Officially the band’s fifth full vinyl release, Rust Red September finds the group further moving away from the brusquer hooks of its earliest days to a calmer reflectiveness. If anything, the duo also achieved a light, airy pop feeling with this album, slotting it alongside more successful sounds from the U.K. in the mid-’80s without actually breaking through or, on a happier thought, pandering to achieve such success.
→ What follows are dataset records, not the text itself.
Formula, Space group, Case, Theory, Result
orthorhombic W2MoO9, "Cmmm, #65", "(001) in-plane biaxial strain of +3%, no out-of-plane cell relaxation", GGA-PBEsol, "energy relative to the unstrained cell 35.02 meV/atom; mean in-plane stress, positive in tension 12.40 GPa"
orthorhombic Zn2SSe, "Pmn21, #31", +1.6% (010) biaxial strain, PBE+D3(BJ), "energy relative to the unstrained cell 3.981 meV/atom; mean in-plane stress, positive in tension 1.891 GPa"
rhombohedral scandium orthoaluminate, "R32, #155", -0.75% (10-10) biaxial strain, GGA-PBE, "energy relative to the unstrained cell 1.371 meV/atom; mean in-plane stress, positive in tension -2.681 GPa"
ErNi2Si2, I4/mmm, +3% biaxial strain in the (100) plane, CHGNet 0.3.0 (machine-learned potential), "energy relative to the unstrained cell 10.82 meV/atom; mean in-plane stress, positive in tension 3.703 GPa"
monoclinic Ge2ZrTiO8, "P2, #3", +1.5% (001) biaxial strain, rigid-ion Morse (force field), "energy relative to the unstrained cell 5.480 meV/atom; mean in-plane stress, positive in tension 5.029 GPa"
trigonal InGaAsSb, "P3m1, #156", +0.8% (10-10) biaxial strain, SevenNet-l3i5 (machine-learned potential), "energy relative to the unstrained cell 0.794 meV/atom; mean in-plane stress, positive in tension 0.524 GPa"
rhombohedral Mg2SnGeO6, "R3, #146", "ε_[1-100] = -0.8%, uniaxial", rigid-ion Morse (force field), "energy relative to the unstrained cell 0.557 meV/atom; uniaxial stress, positive in tension -2.100 GPa"
TaNbAsP, Imm2, +2.25% shear strain between [001] and [010], PET-OMat-S (machine-learned potential), energy relative to the unstrained cell 2.948 meV/atom; shear stress 2.467 GPa
Al3InN4, Cm, +0.75% uniaxial strain along [010], GGA-PBEsol, "energy relative to the unstrained cell 0.500 meV/atom; uniaxial stress, positive in tension 1.923 GPa"
Al4PAs2Sb, Pmm2, "+1% uniaxial strain along [001], other dimensions held", MACE-MPA-0 (machine-learned potential), "energy relative to the unstrained cell 0.799 meV/atom; uniaxial stress, positive in tension 1.063 GPa"
monoclinic NaSc2AuO4, "C2/m, #12", "ε = -2.4% along [100], all other strain components zero", GGA-PBE, "energy relative to the unstrained cell 8.167 meV/atom; uniaxial stress, positive in tension -7.456 GPa"
indium mononitride, -, +0.5% (11-20) biaxial strain, GFN1-xTB (tight binding), "energy relative to the unstrained cell 0.340 meV/atom; mean in-plane stress, positive in tension 0.621 GPa"
rhombohedral Pb5S4Se, "R-3m, #166", "ε_[1-100] = -0.8%, uniaxial", GGA-PBE, "energy relative to the unstrained cell 0.350 meV/atom; uniaxial stress, positive in tension -0.479 GPa"
TiPt3S6Se2, P3m1, "+2.4% biaxial strain in the (0001) plane, other dimensions held", PBE+D3(BJ), "energy relative to the unstrained cell 14.22 meV/atom; mean in-plane stress, positive in tension 5.049 GPa"
monoclinic NiCuAl2, "P2/m, #10", -0.5% (001) biaxial strain, PET-OMat-S (machine-learned potential), "energy relative to the unstrained cell 0.519 meV/atom; mean in-plane stress, positive in tension -1.304 GPa"
orthorhombic Ti2PtPdSi2, "Pmn21, #31", "ε_[001] = +2.4%, uniaxial", GGA-PBE, "energy relative to the unstrained cell 6.423 meV/atom; uniaxial stress, positive in tension 5.684 GPa"
Ti2WAl5, Pmm2, +2% biaxial strain in the (001) plane, EAM (force field), "energy relative to the unstrained cell 1.375 meV/atom; mean in-plane stress, positive in tension 0.512 GPa"
trigonal In2Ga3AlSb6, "P3m1, #156", +1% (0001) biaxial strain, rev-vdW-DF2, "energy relative to the unstrained cell 1.810 meV/atom; mean in-plane stress, positive in tension 0.948 GPa"
tetragonal Sr2RuNbO6, "P4/mmm, #123", +3% (001) biaxial strain, MACE-MPA-0 (machine-learned potential), "energy relative to the unstrained cell 19.35 meV/atom; mean in-plane stress, positive in tension 7.471 GPa"
rhombohedral CdHgSSe, "R3m, #160", "(0001) in-plane biaxial strain of -4.5%, no out-of-plane cell relaxation", vdW-DF-cx, "energy relative to the unstrained cell 50.98 meV/atom; mean in-plane stress, positive in tension -7.389 GPa"
orthorhombic Fe14CoNi, "Cmmm, #65", "(001) in-plane biaxial strain of +2%, no out-of-plane cell relaxation", SevenNet-0 (machine-learned potential), "energy relative to the unstrained cell 12.41 meV/atom; mean in-plane stress, positive in tension 8.395 GPa"
MgZnSe2, R3m, +1% uniaxial strain along [11-20], PET-OMat-S+D3(BJ) (machine-learned potential), "energy relative to the unstrained cell 0.444 meV/atom; uniaxial stress, positive in tension 0.574 GPa"
Mn2SiTeO7, Cm, -0.8% biaxial strain in the (001) plane, PET-OMat-S (machine-learned potential), "energy relative to the unstrained cell 0.828 meV/atom; mean in-plane stress, positive in tension -1.351 GPa"
monoclinic YSc7N8, "P2/m, #10", -3% (001) biaxial strain, GGA-PBEsol, "energy relative to the unstrained cell 33.27 meV/atom; mean in-plane stress, positive in tension -15.78 GPa"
Measurements on Sr2TiO4 (I4/mmm) find a volume of 13.58 Å³/atom (diffraction). According to PBE, Ruddlesden-Popper Sr<sub>2</sub>TiO<sub>4</sub> has an atomic volume of 14.0 Å3/atom.
According to PBEsol, melilite-type Ba<sub>2</sub>CoSi<sub>2</sub>O<sub>7</sub> ([110], [001] shear strain component = +1.5%) has a net magnetization of 0.25 μB per atom.
According to WC, Li<sub>2</sub>AgHF<sub>2</sub> (P-3m1) (ε<sub>biax</sub> = -1.5% in the (0001) plane) (remark: doubtful) has a N(E) within ~0.2 eV of E<sub>F</sub> of 0.087 states/eV per atom.
According to r2SCAN, Mn<sub>3</sub>Al (I4/mmm) (+2% (001) biaxial strain, out-of-plane dimension fixed) has a N(E) within ~0.2 eV of E<sub>F</sub> of 0.602 states/eV per atom, a mean carrier speed at the Fermi energy of 2.784 10⁵ m/s, a spin polarization around the Fermi energy of -54.54 % and a largest atomic spin magnetic moment of 3.782 μB.
At the r2SCAN level, Zr<sub>2</sub>NbAl<sub>9</sub> (C2/m) shows a ΔE<sub>f</sub> of -0.49 eV atom⁻¹.
According to WC, Fe<sub>2</sub>GaO<sub>4</sub> (Imma) (ε<sub>biax</sub> = -0.5% in the (100) plane) (remark: doubtful) has a N(E) within ~0.4 eV of E<sub>F</sub> of 0.523 states/eV per atom and a spin polarization around the Fermi energy of 7.26 %.
According to WC, LiCa<sub>2</sub>BiTi<sub>4</sub>O<sub>12</sub> (I4/mmm) (under an applied pressure of 4 GPa) has a computed band gap of 2.02 eV.
At the PBE+D3(BJ) level, Zn2SSe (P3m1) (remark: without LO-TO splitting) shows a highest phonon wavenumber at q = 0 (without LO–TO splitting) of 354 1/cm.
At the PET-OMat-S (machine-learned potential) level, Ti<sub>5</sub>CoAl<sub>10</sub> (P4mm) shows a Hill-averaged shear modulus G<sub>H</sub> of 71.84 GPa, a Young's modulus (Voigt–Reuss–Hill average) of 177.2 GPa, a stiffness matrix element C11 of 180.7 GPa, a stiffness matrix element C12 of 76.52 GPa, a stiffness matrix element C13 of 72.78 GPa and a stiffness matrix element C33 of 189.9 GPa.
At the PBEsol level, MoRu<sub>2</sub>Ni (P-6m2) shows a N(E) within ~0.2 eV of E<sub>F</sub> of 1.335 states/eV per atom and a mean carrier speed at the Fermi energy of 2.989 10⁵ m/s.
As measured, Gd2O3 (Ia-3) has a density of 7.61 g/cm³. At the PBE level, hexagonal Gd2O3 (P-3m1) shows a cell parameter a of 3.743 Å, a c of 5.960 Å, a mass per unit volume of 8.322 g cm⁻³ and an average nearest-neighbor distance of 2.325 Å.
Experimentally, unstrained Cs2HgO2 (I4/mmm) has a volume of 27.46 Å³/atom (diffraction). According to PBE, Cs<sub>2</sub>HgO<sub>2</sub> (I4/mmm) (ε<sub>biax</sub> = +2% in the (001) plane) has an atomic volume of 31.0 Å3/atom.
According to PBE+D3(BJ), WSSe (P-3m1) has an E − E(P-6m2 ordering) of -2.065 meV/atom.
At the HSE06 level, a 2D sheet of WMoS<sub>4</sub> (+3% in-plane uniaxial strain perpendicular to the shortest lattice vector, other dimensions fixed) shows a VBM depth below vacuum of 6.24 eV.
When BiTeCl (P63mc) is measured, the band gap is 0.77 eV (an absorption edge that doping may raise slightly, at 5 K, by infrared transmission, on thin flakes). At the GW (G0W0@PBE) level, BiTeCl (P63mc) (+3% biaxial strain in the (0001) plane) shows a computed band gap of 1.43 eV.
According to PET-MAD-S 1.6 (machine-learned potential), GaAlTe<sub>3</sub> (C2/m) has an atomic volume of 29.1 Å3/atom.
According to LDA, a sheet of BiSbSeTe2 has a ΔE<sub>f</sub> of -0.17 eV atom⁻¹.
When MgSiN2 (wurtzite-type superstructure, orthorhombic, Pna21) is measured, the band gap is 5.6 eV (powder, X-ray absorption and emission spectroscopy). According to HSE06, MgSiN<sub>2</sub> (P-6m2) has a computed band gap of 1.69 eV.
At the r2SCAN level, CsVW2O9 (Cccm) shows a net magnetization of 0.00 μB per atom.
According to PBE, Al<sub>2</sub>AsSb (P-4m2) has a bulk modulus of 57 GPa.
At the WC level, ZnPbSe<sub>2</sub> (P4mm) shows a N(E) within ~0.2 eV of E<sub>F</sub> of 0.244 states/eV per atom and a mean carrier speed at the Fermi energy of 5.774 10⁵ m/s.
At the LDA level, a 2D sheet of Sb<sub>2</sub>Se<sub>3</sub> shows a computed minimum direct band gap of 0.747 eV.
According to LDA, MnHfO3 (R3c) (remark: not the ground state) has a largest atomic spin magnetic moment of 3.952 μB.
At the PBEsol level, Y<sub>2</sub>ScAlN<sub>4</sub> (R-3m) shows a ΔE<sub>f</sub> of -1.68 eV atom⁻¹.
{"formula": "a-InGaZnO4 (cooling rate 3 K/ps)", "case": "Zn atom (with a share of the trapped electrons; neighbours O at 1.97, 1.99 and 2.17 Å; nearest metal Ga at 2.66 Å; 1.49 Å from the defect) at an O vacancy (charge 0; the missing O was bonded to 1 Ga and 2 Zn; nearest metals Zn at 1.5 Å, Ga at 1.7 Å, Zn at 1.9 Å, Zn at 3.2 Å and Zn at 3.5 Å)", "xc": "r2SCAN ΔSCF", "remark": "not checked against measurements; a learned potential made the glass", "core-level Zn 2p binding-energy shift (relative to its element's mean in the defect-free film) [eV]": 0.13}
{"formula": "amorphous In-Ga-Zn oxide (In:Ga:Zn = 4:2:3)", "case": "Zn atom (neighbours O at 1.93, 1.98, 1.99 and 2.02 Å; nearest metal Zn at 3.08 Å), defect-free, quenched sample 3", "xc": "r2SCAN ΔSCF", "remark": "not checked against measurements; a learned potential made the glass", "core-level Zn 2p binding-energy shift (relative to its element's mean in the defect-free film) [eV]": -0.36}
{"formula": "ZnO", "case": "N dopant on an O site paired with an O vacancy (NO–VO), charge -1, atom: Zn with 1 N at 1.91 Å and 2 O at 2.02 Å, 1.8 Å from the defect", "xc": "HSE06 ΔSCF on r2SCAN geometries", "remark": "such values missed their lab check, which had only other elements", "core-level Zn 2p binding-energy shift (relative to the perfect crystal) [eV]": -0.57}
{"formula": "amorphous Ga-Zn oxide (Ga:Zn = 1:5)", "case": "Zn atom (neighbours O at 1.94, 2.10 and 2.13 Å; H at 1.68 Å; nearest metal Zn at 2.71 Å; 1.68 Å from the defect) at interstitial H (charge -1; as H on metal; nearest metals Zn at 1.7 Å, Zn at 2.0 Å, Zn at 2.2 Å, Zn at 3.0 Å and Ga at 3.2 Å)", "xc": "LAK ΔSCF on r2SCAN geometries", "remark": "not checked against measurements; a learned potential made the glass; usually not the lowest form at this charge; without the cell's charged background, about 0.2 eV higher per unit of positive charge", "core-level Zn 2p binding-energy shift (relative to its element's mean in the defect-free film) [eV]": 0.03}
{"formula": "amorphous In-Ga-Zn oxide (In:Ga:Zn = 1:2:1)", "case": "metal atom (of those within 4 Å) whose 1s level changes most at an O vacancy (charge +2)", "xc": "HSE06 ΔSCF on r2SCAN geometries", "remark": "not checked against measurements; a learned potential made the glass; without the cell's charged background, about 0.2 eV higher per unit of positive charge; some sites include a lasting rearrangement of the glass", "core-level Zn 2p binding-energy shift (relative to its element's mean in the defect-free film, mean over 5 sites where that is Zn) [eV]": 0.54, "core-level Zn 2p binding-energy shift (relative to its element's mean in the defect-free film, lowest of 5 sites where that is Zn) [eV]": -0.26, "core-level Zn 2p binding-energy shift (relative to its element's mean in the defect-free film, highest of 5 sites where that is Zn) [eV]": 0.95}
{"formula": "amorphous oxide with a metal composition of In:Ga:Zn = 5:1:6", "case": "Zn atom (with a share of the trapped electrons; neighbours O at 1.98, 1.98 and 1.99 Å; nearest metal In at 2.61 Å; 4.49 Å from the defect) at an O vacancy holding one H (charge -1; as H on metal; the missing O was bonded to 1 In, 1 Ga and 1 Zn; nearest metals Ga at 1.6 Å, In at 2.2 Å, Zn at 2.9 Å, In at 3.3 Å and In at 3.5 Å)", "xc": "HSE06 ΔSCF on r2SCAN geometries", "remark": "not checked against measurements; a learned potential made the glass; it may ionize in a larger cell; metals trap two of the electrons, and in HSE06 such forms are almost never as stable as charge +1; without the cell's charged background, about 0.2 eV higher per unit of positive charge", "core-level Zn 2p binding-energy shift (relative to its element's mean in the defect-free film) [eV]": -0.56}
{"formula": "a-GaZnO (Ga:Zn = 1:1)", "case": "Zn atom (neighbours O at 1.90, 1.91, 1.91 and 2.35 Å; nearest metal Ga at 2.87 Å; 2.34 Å from the defect) at interstitial H (charge +1; as a hydroxyl; nearest metals Zn at 2.3 Å, Zn at 2.4 Å, Zn at 2.5 Å, Zn at 2.8 Å and Zn at 3.2 Å)", "xc": "r2SCAN ΔSCF", "remark": "not checked against measurements; a learned potential made the glass; without the cell's charged background, about 0.2 eV higher per unit of positive charge", "core-level Zn 2p binding-energy shift (relative to its element's mean in the defect-free film) [eV]": -0.18}
{"formula": "amorphous oxide with a metal composition of In:Ga:Zn = 2:1:1", "case": "Zn atom (neighbours O at 1.96, 1.97, 2.01 and 2.05 Å; nearest metal Ga at 2.91 Å; 2.12 Å from the defect) at an O vacancy (charge +2; the missing O was bonded to 2 In and 2 Zn; nearest metals Zn at 1.8 Å, Zn at 2.1 Å, In at 2.3 Å, In at 2.7 Å and Ga at 3.3 Å)", "xc": "HSE06 ΔSCF on r2SCAN geometries", "remark": "not checked against measurements; a learned potential made the glass; includes a lasting rearrangement of the glass; without the cell's charged background, about 0.2 eV higher per unit of positive charge", "core-level Zn 2p binding-energy shift (relative to its element's mean in the defect-free film) [eV]": 0.23}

This newer approach comes courtesy of Bates’ singing voice, here sweetly overdubbed at many points with butter-melting-in-mouth effect – indeed, such is the purity he reaches here it almost sounds like he should be in a Scandinavian jangle pop act! “New Risen”, the single from the album, balances both a catchy melody and a curious, unexpected keyboard/rhythm arrangement – the closest parallel might be to the similarly not-quite-straightforward work of the Associates, if on a generally calmer level. The elegant arrangements he and Becker create truly, completely shimmer with a strange, sparkling power, light without ever sounding either airily new age or anything remote easy listening. Consider Bates’ simple but effective electric guitar work on “Pearl and Pale”, which had to have been an influence on any number of later acts on the Projekt record label, heartbreaking chimes, and atmospherics while avoiding simply turning on the effects pedals. Becker’s abilities with rhythm work serve the duo quite well – what initially seems like an intriguing-enough off-time drum pattern on “Leaves Are Dancing” takes a further subtle turn with the introduction of another percussion line on the chorus, steering away from 4/4 into differing realms. His many other understated touches throughout – the accordion wails on “No Perfect Stranger”, the beautiful synth backing on “Bright Play of Eyes” – help further the beauty of this striking album. The CD reissue of Rust Red September contains some excellent bonuses for the appreciative fan. Three, “To Steven”, “Sun-Like-Gold”, and “To Elizabeth S.”, originally from the Myths. Instructions. I compilation on Sub Rosa, are rougher, murkier instrumentals with an appropriately shady appeal. The remaining three are the B-sides from the Sun Bursts In EP that followed the album, resulting in a near comprehensive picture of the band’s work at that time.